Time for another round-up of some of the many books I’ve been devouring lately.
I love, love, love random facts and entertaining trivia. As a child the only games my parents and I would play were “Scrabble” and “Trivial Pursuit”, and we regularly gather for family crossword puzzle-solving contests. I’m also a bit of a history buff, with a passion for “everyday history” – stories of the lives of everyday people throughout history. This humorous collection of food-themed information tidbits, then, really hit the spot. Ever since picking up this book in my local library I’ve been
boring thrilling friends and family with some of the factoids I’ve gleaned from its pages – did you know, for example, that the breakfast favourite currently known as French toast was originally called German toast, and was renamed on account of the First World War? Fascinating! The book is arranged in chronological order, going back as far as prehistoric times, and each anecdote is just a little morsel. It’s a perfect commuting book, as you can easily read a tidbit or two and pick it up again hours later.
I love historical fiction, and I quite enjoyed “The Other Boleyn Girl”, despite its questionable portrayal of Anne Boleyn, but I just could not get into The Red Queen. A major reason for this is that I could not stand the protagonist, Margaret Beaufort. I understand that the reader is meant to admire this woman’s tenacity and her determination, even if they cannot stand her personality, but I just could not bring myself to care about this character, and so there was no reason for me to feel any involvement in the story. Margaret at times seemed more like a present-day teenager than a woman of the early Tudor era. Readers are encouraged to feel that Margaret is particularly cruelly treated because she is repeatedly forced into arranged marriages, however arranged marriages were considered the norm for hundreds of years, and it is probable that a well-born woman like Margaret would have expected such a marriage as a matter of course. As well, while arranged marriage at the age of 12 seems abhorrent to modern readers, average life expectancy at birth in Tudor England is typically thought to have been around 35 years of age. A 12 year old girl would likely have been nearing middle age, and her marriage would not have been all that unusual. When writing about history it is all too easy to reimagine the past through the lens of the present, which can make it easier for readers to identify with characters and understand cultures that have long since disappeared. This is a work of fiction, which means the author can do whatever the heck she pleases, but Gregory’s novels are often touted as being impeccably researched and are unfortunately sometimes viewed as historical fact rather than interpretation, which can be problematic for readers.
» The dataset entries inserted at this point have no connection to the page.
DFT results

Q: What does r2SCAN meta-GGA give for InGaN$_2$ (indium gallium nitride) (space group R$\bar{3}$m)?
A: The mean atomic volume is 11.0 Å^3/atom.

Q: What does MACE-MPA-0 (machine-learned potential) give for intermetallic W$_4$Cr$_3$ (space group C2/m)?
A: The incompressibility is 306 GPa.

Q: What does PET-MAD-S 1.6 (machine-learned potential) give for InGaAlP$_3$ (indium gallium aluminum phosphide) (space group Cm) (uniaxially strained by -0.5% along [010])?
A: The mean atomic volume is 22.0 Å^3/atom.

Q: What does rev-vdW-DF2 give for ordered PbGeS0.5Se0.5Te (space group Pm)?
A: The formation energy per atom is -0.27 eV atom⁻¹.

Q: What does PW91 give for tetragonal barium titanium oxide (space group P4mm) (+1.6% (100) biaxial strain)?
A: The calculated bandgap energy is 1.78 eV.
When unstrained BaTiO3 (P4mm) is measured, the band gap is 3.4 eV.

Q: What does PW91 give for rutile-type vanadium difluoride?
A: The net spin moment is 1.00 μ_B/atom.

Q: What does DFT (PBEsol) give for BaMg$_2$P$_2$ (barium magnesium phosphide) (space group P$\bar{3}$m1)?
A: The lowest zone-center optical phonon frequency (negative if imaginary) is 106.8 cm-1.

Q: What does DFT (PBE) give for YScAlN$_3$ (yttrium scandium aluminum nitride) (space group Imm2) (external pressure of 12 GPa)?
A: The direction-averaged hole mass m$_h$ (harmonic mean) is 0.389 m0.

Q: What does PBE+D3(BJ) give for WNbS$_2$Te$_2$ (space group P3m1) (uniaxially strained by +1.6% along [1$\bar{1}$00])?
A: The mean atomic volume is 21.5 Å^3/atom.

Task: estimate the DFT (PBEsol) result for NaCl-type scandium monophosphide.
Answer: incompressibility 104 GPa

Q: What does MS2 give for cubic boron nitride (external pressure of 1.5 GPa)?
A: The mean atomic volume is 5.8 Å^3/atom.
In experiments on BN (F-43m) at ambient pressure, the volume is 5.91 Å³/atom (diffraction).

Q: What does r²SCAN+D4 give for tellurium(II) bromide (space group P4$_2$/mnm) (external pressure of 1 GPa)?
A: The mean atomic volume is 38.8 Å^3/atom.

I have long been a fan of P D James and her Inspector Dalgliesh novels, and I was delighted to find a copy of her debut novel at a library book sale. I had never read this early novel, and I found it quite fascinating. Beyond being an engaging mystery, Cover Her Face provides insight into 1960s England, particularly the social conventions of this turbulent era. Much of the story revolves around an unwed mother of questionable moral character, whose murder highlights the prejudices of English society. What really struck me were the unnerving parallels between several of the scenes in the book and comments recently made public from 2016 potential presidential hopeful Jeb Bush. Mr. Bush is quoted in a 1995 book Profiles in Character as saying:
One of the reasons more young women are giving birth out of wedlock and more young men are walking away from their paternal obligations is that there is no longer a stigma attached to this behavior, no reason to feel shame. Many of these young women and young men look around and see their friends engaged in the same irresponsible conduct. Their parents and neighbors have become ineffective at attaching some sense of ridicule to this behavior. There was a time when neighbors and communities would frown on out of wedlock births and when public condemnation was enough of a stimulus for one to be careful.
Now, here’s a passage from Cover Her Face, in which several characters are debating the treatment of unwed mothers in the community.
‘I don’t think, Doctor, that we should talk about the problem of these children too lightly. Naturally we must show Christian charity’ – here Miss Liddell gave a half bow in the direction of the vicar as if acknowledging the presence of another expert and apologizing for the intrusion into his field – ‘but I can’t help feeling that society as a whole is getting too soft with these girls. The moral standards of the country will continue to fall if these children are to receive more consideration than those born in wedlock. And it’s happing already! There’s many a poor, respectable mother who doesn’t get half the fussing and attention which is lavished on some of these girls.’
33 years separate these two passages, yet remarkably little has changed in their societal view of unmarried mothers. Note that the women referred to in Cover Her Face are not young teenagers but grown women in their twenties, living in an era in which sexual education and access to contraception was limited – unfortunately these conditions have also changed little in parts of North America. Though primarily an entertaining who-done-it, Cover Her Face is an engaging look at a bygone era that remains eerily connected to the present day.